A trilby is an expression of independence. Without my trilby, I'm no-one.
By Marky Absinthe

trilbysteve.jpg
Steve the Trilby

Trilbys.
Aren't they fucking ace? As ace as Saddam Hussein gassing the Kurds, a laugh riot, proper rebellion and total "fuck you" to the MAN. Without the Trilby, we'd all be nobodies wandering around with our little England mentality. With it, we're all zipping in the streets, dancing to the counterculture that is the 21st century fucking revolution. Yeah, you got love the Trilby. It's the dude! Pete the Poet has one and if it's good enough for the modern day Bard then for me its fucking essential gear.
 
My favourite Trilby is the Steve. It's in the photo right here. I love Steve cos he tells it like it is, he's representing all the gangsters around the ghetto, he's rolling with the winners and flattening all the losers.

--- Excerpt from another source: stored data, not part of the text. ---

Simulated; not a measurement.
{"formula": "Mg5Pt4Sn", "space_group": "P4/mmm", "property": "Mössbauer parameters", "of": {"nucleus": "119Sn"}, "method": {"name": "r²SCAN", "program": "dft", "known_error": "In our tests its isomer shifts missed 27 measured ones by 0.12 mm/s on average, and its splittings were typically a quarter off, and too large for tin(II)."}, "notes": ["The parameters are for atoms at rest. Velocities are for the γ ray of 23.87 keV. The splitting has the sign of eQVzz, for the excited level's tabulated quadrupole moment Q of −132 mb (Stone, IAEA, INDC(NDS)-0833, 2021).", "The isomer shift is against CaSnO₃ or SnO₂, from the density at the nucleus by a straight line that is fitted to the measured shifts of 27 sites. How well it ranks similar crystals hasn't been tested.", "Spin–orbit coupling is left out, which can move the gradients at and beside Pt and Sn. In our tests it moved some heavy elements' by next to nothing, and Bi's in Bi₂Se₃ by over half."], "caution": "The crystal's structure or ground state is in some doubt; see the notes after the results.", "structure": {"cell": {"a": 3.017, "c": 18.641}, "sites": [["Mg", "1a", 0, 0, 0], ["Mg", "2g", 0, 0, 0.1834], ["Mg", "2g", 0, 0, 0.3658], ["Pt", "2h", 0.5, 0.5, 0.0922], ["Pt", "2h", 0.5, 0.5, 0.2772], ["Sn", "1d", 0.5, 0.5, 0.5]], "relaxed_in": "r²SCAN", "starting_structure": "a calculated one from the Alexandria database"}, "values": {"sites": {"Sn": {"isomer_shift_mm_per_s": 2.31, "quadrupole_splitting_mm_per_s": 0.59, "Vzz_1e21_V_per_m2": -7.13, "asymmetry": 0, "Vzz_axis": "along c"}}}, "ground_state": {"method": "r²SCAN", "program": "dft", "energy_above_hull_meV_per_atom": 58, "magnetic_order": "none"}, "notes_on_the_results": {"notes": ["By Löwdin's projections, Sn's valence shell holds 1.62 s and 3.23 p electrons, of which the p orbital along the axis of Vzz holds 1.35 electrons, and the two across it 0.94 each on average. These counts move charge from anions to cations, so they compare only between sites with like neighbours, and to about 0.03 electron. In our tests such counts followed large changes of a gradient, but not always those of about 10%. In a few test crystals an s electron was worth about +3.6 mm/s of shift, and a p electron −0.4.", "The remaining notes are on the crystal's structure and ground state.", "The crystal's relaxation moved far from the starting structure."]}, "run_times": {"this_property": ["r²SCAN single point with electric field gradients, 2 runs (10 atoms): 9 s (1,156 k-points) and 12 s (2,166 k-points) on 16 vCPUs (AMD EPYC).", "r²SCAN single point (10 atoms, 512 k-points): 24 s on 4 vCPUs (AMD EPYC).", "Together these used 7.2 vCPU-minutes."]}}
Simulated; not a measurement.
{"formula": "ScAuAl", "space_group": "P-62c", "property": "Bader charges", "method": {"name": "r²SCAN, with Bader's analysis of the density", "program": "our DFT code", "known_error": "In our tests on over 100 crystals, our DFT code's and VASP's mean charges of an element differed by 0.01 e in the median, and by about 0.3 e at most, in perchlorates, where our DFT code's match a calculation with all the electrons."}, "notes": ["Sites are numbered by element in the order of the structure's list, and are given only where an element's atoms differ by 0.05 e or more.", "A Bader charge is not an oxidation state: in a salt it's usually smaller, and in an alloy it also counts how the atoms share the space.", "Our own script averages the atoms' charges, and gives any maximum of the density on a bond between two like atoms of a non-metal or metalloid to those atoms.", "Electrons between the atoms, as in an electride, count as an atom's unless the density has a maximum there.", "The values leave out spin–orbit coupling."], "values": {"mean_charges_e": {"Sc": 1.63, "Au": -2.91, "Al": 1.28}, "charges_of_unlike_sites_e": {"Au1": -3.29, "Au2": -2.72}, "mean_basin_volumes_Å3": {"Sc": 11.2, "Au": 33.0, "Al": 11.0}}, "structure": {"cell": {"a": 7.204, "c": 7.366}, "sites": [["Sc", "6h", 0.0132, 0.4111, 0.25], ["Au", "2b", 0, 0, 0.25], ["Au", "4f", "1/3", "2/3", 0.5185], ["Al", "6g", 0.7408, 0, 0]], "relaxed_in": "r²SCAN", "starting_structure": "a calculated one from the Materials Project"}, "ground_state": {"method": "r²SCAN", "program": "our DFT code", "energy_above_hull_meV_per_atom": 0, "magnetic_order": "none"}, "run_times": {"this_property": ["Our DFT code, r²SCAN single point with Bader charges (18 atoms, 7×7×7 k-mesh): 64 s on 4 vCPUs (AMD EPYC)."]}}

0.0, 0.2272], ["Ga", 0.1667, 0.3333, 0.2272], ["Ga", 0.3333, 0.6667, 0.2272], ["Ga", 0.3333, 0.1667, 0.2272], ["Ga", 0.5, 0.5, 0.2272], ["Ga", 0.6667, 0.8333, 0.2272], ["Ga", 0.5, 0.0, 0.2272], ["Ga", 0.6667, 0.3333, 0.2272], ["Ga", 0.8333, 0.6667, 0.2272], ["Ga", 0.8333, 0.1667, 0.2272], ["N", 0.1667, 0.6667, 0.2412], ["N", 0.3333, 1.0, 0.2412], ["N", 0.1667, 0.1667, 0.2412], ["N", 0.3333, 0.5, 0.2412], ["N", 0.5, 0.8333, 0.2412], ["N", 0.5, 0.3333, 0.2412], ["N", 0.6667, 0.6667, 0.2412], ["N", 0.8333, 1.0, 0.2412], ["N", 0.6667, 0.1667, 0.2412], ["N", 0.8333, 0.5, 0.2412], ["N", 0.0, 0.8333, 0.2412], ["N", 1.0, 0.3333, 0.2412], ["H", 0.3333, 1.0, 0.2635], ["H", 0.1667, 0.1667, 0.2635], ["H", 0.3333, 0.5, 0.2635], ["H", 0.5, 0.8333, 0.2635], ["H", 0.6667, 0.6667, 0.2635], ["H", 0.6667, 0.1667, 0.2635], ["H", 0.8333, 0.5, 0.2635], ["H", 0.0, 0.8333, 0.2635], ["H", 1.0, 0.3333, 0.2635], ["O", 0.0411, 0.501, 0.9595], ["Ti", 0.3117, 0.2406, 0.9256], ["O", 0.1863, 0.9006, 0.7594], ["O", 0.1377, 0.7831, 0.653], ["O", 0.3272, 0.189, 0.6536], ["O", 0.9989, 0.2451, 0.8678], ["O", 0.5909, 0.3012, 0.8498], ["O", 0.4957, 0.005, 0.9607], ["O", 0.7691, 0.7531, 0.902], ["O", 0.3185, 0.265, 0.8746], ["O", 0.6806, 0.8038, 0.7443], ["O", 0.5115, 0.9452, 0.91], ["Ti", 0.1809, 0.4885, 0.9425], ["Ti", 0.0736, 0.4445, 0.8284], ["Ti", 0.987, 0.9011, 0.8317], ["O", 0.6851, 0.0817, 0.8606], ["O", 0.1384, 0.4843, 0.901], ["O", 0.2801, 0.0498, 0.9127], ["Ca", 0.9831, 0.4062, 0.7334], ["Ti", 0.1618, 0.6557, 0.8871], ["O", 0.2386, 0.4533, 0.848], ["Ti", 0.4001, 0.4956, 0.8218], ["O", 0.578, 0.8047, 0.8697], ["Ti", 0.4944, 0.1262, 0.8307], ["O", 0.8302, 0.6469, 0.9571], ["O", 0.2922, 0.4031, 0.9182], ["Ti", 0.1098, 0.7316, 0.7809], ["Ti", 0.0472, 0.1988, 0.789], ["Ca", 0.6607, 0.1939, 0.6877], ["O", 0.9028, 0.056, 0.7681], ["Ti", 0.5799, 0.6399, 0.7294], ["O", 0.1623, 0.537, 0.6979], ["Ti", 0.2911, 0.3819, 0.7524], ["O", 0.8944, 0.994, 0.708], ["O", 0.4199, 0.0396, 0.869], ["O", 0.7038, 0.3504, 0.7566], ["O", 0.3105, 0.7794, 0.777], ["O", 0.1078, 0.5665, 0.8013], ["O", 0.6672, 0.8494, 0.6527], ["Ti", 0.7888, 0.5232, 0.7362], ["O", 0.8131, 0.0483, 0.9118], ["O", 0.9611, 0.6075, 0.7559], ["O", 0.6123, 0.9732, 0.7696], ["O", 0.679, 0.3543, 0.9604], ["Ca", 0.9722, 0.827, 0.6856], ["O", 0.9921, 0.5136, 0.8553], ["O", 0.3783, 0.276, 0.7557], ["O", 0.339, 0.6811, 0.6547], ["O", 0.8249, 0.447, 0.7052], ["O", 0.1006, 0.3, 0.7508], ["Ti", 0.1978, 0.7164, 0.6837], ["Ti", 0.1808, 0.3419, 0.884], ["O", 0.5071, 0.4253, 0.8073], ["Ti", 0.7013, 0.7365, 0.8681], ["O", 0.3065, 0.3719, 0.7061], ["O", 0.1006, 0.1657, 0.911], ["Ti", 0.8338, 0.076, 0.8708], ["Ti", 0.542, 0.3903, 0.8756], ["O", 0.0937, 0.9426, 0.864], ["O", 0.4844, 0.0772, 0.7321], ["O", 0.5374, 0.3215, 0.6972], ["Ti", 0.2992, 0.5084, 0.6816], ["Ti", 0.2845, 0.9411, 0.7268], ["O", 0.2486, 0.3681, 0.7954], ["Ti", 0.7821, 1.0, 0.7389], ["O", 0.6442, 0.8563, 0.9595], ["Ti", 0.623, 0.1406, 0.7575], ["O", 0.4074, 0.5644, 0.7499], ["Ti", 0.5141, 0.846, 0.6774], ["Ti", 0.3544, 0.2381, 0.6911], ["O", 0.3272, 0.1112, 0.8284], ["Ti", 0.6787, 0.4926, 0.6727], ["Ti", 0.972, 0.135, 0.9404], ["O", 0.8373, 0.1606, 0.6556], ["O", 0.8132, 0.1435, 0.9603], ["O", 0.5348, 0.5402, 0.8595], ["O", 0.5434, 0.5074, 0.9604], ["O", 0.8286, 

{"doubts": ["This thin slab shears by about 0.2 Å across its rows, which a thick one may not.", "By the path's end, C109–F112 parted too. The search didn't ask for that, and the energies include it.", "DFT also followed a path whose top lies 0.64 eV lower. It was passed over for a side reaction or for its product, so there may be an easier way.", "The single point of the saddle has a force of 0.09 eV/Å, where the run that made its structure had 0.01. That run had no spin, and the single point has moments."]}, "run_times": ["search for the step's paths with the learned potential PET-MAD and D3(BJ) (113 atoms): 2,542 s on 16 vCPUs (AMD EPYC).", "starts for a second search with the learned potential PET-MAD and D3(BJ) (113 atoms): 240 s on 8 vCPUs (AMD EPYC).", "searches for saddles and their ends with a learned potential, and not DFT (113 atoms): 57 s on one shared H100.", "single points on a second search's paths with the learned potential PET-MAD and D3(BJ) (113 atoms): 74 s on 4 vCPUs (AMD EPYC).", "r²SCAN+rVV10 relaxation, with the learned potential PET-MAD choosing the steps, 3 runs (108 to 113 atoms): 142 to 561 s each on 16 vCPUs (AMD EPYC, Intel Xeon 6975P-C).", "r²SCAN+rVV10 single point, with a search for lower electronic states, 6 runs (108 to 113 atoms): 1,033 to 6,700 s each on 16 vCPUs (AMD EPYC, Intel Xeon, Intel Xeon 6975P-C).", "r²SCAN+rVV10 relaxation of a molecule in the DFT code, with the learned potential PET-MAD choosing the steps (5 atoms): 20 s on 8 vCPUs (AMD EPYC).", "r²SCAN+rVV10 single point of a molecule in the DFT code, with a search for lower electronic states (5 atoms): 22 s on 8 vCPUs (AMD EPYC).", "r²SCAN+rVV10 search for saddles and their ends in the DFT code, with the learned potential PET-MAD choosing the steps (113 atoms): 10,466 s on 16 vCPUs (Intel Xeon 6975P-C).", "rev-vdW-DF2 single point of a molecule in the DFT code, with a search for lower electronic states (5 atoms): 11 s on 8 vCPUs (AMD EPYC).", "RPBE single point of a molecule in the DFT code, with a search for lower electronic states (5 atoms): 7 s on 8 vCPUs (AMD EPYC).", "rev-vdW-DF2 single point, with a search for lower electronic states (108 atoms): 383 s on 16 vCPUs (AMD EPYC).", "RPBE single point, with a search for lower electronic states (108 atoms): 1,458 s on 16 vCPUs (Intel Xeon).", "rev-vdW-DF2 single points on 3 structures in the DFT code, with a search for lower electronic states (113 atoms): 2,247 s on 32 vCPUs (AMD EPYC).", "RPBE single points on 3 structures in the DFT code, with a search for lower electronic states (113 atoms): 1,014 s on 32 vCPUs (AMD EPYC).", "r²SCAN+rVV10 force constants by finite differences in the DFT code, 4 runs (108 to 113 atoms): 3,231 to 7,567 s each on 16 vCPUs (AMD EPYC, Intel Xeon).", "r²SCAN+rVV10 force constants by finite differences in the DFT code (5 atoms): 59 s on 8 vCPUs (AMD EPYC)."]}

Pranging out to cocktails of excess, witnessing the masses fighting on the dancefloor with blood and vigour pouring out of their heads. Steve is right there in the thick of it. The cool dude, the Samuel L. of hatwear, the Shaft mother, the Ayatollah of Hat-a-rolla.
 
So get your Trilby and your Steve and go jigging in the streets to the sound of modernism. Brothers and sisters you won't regret it.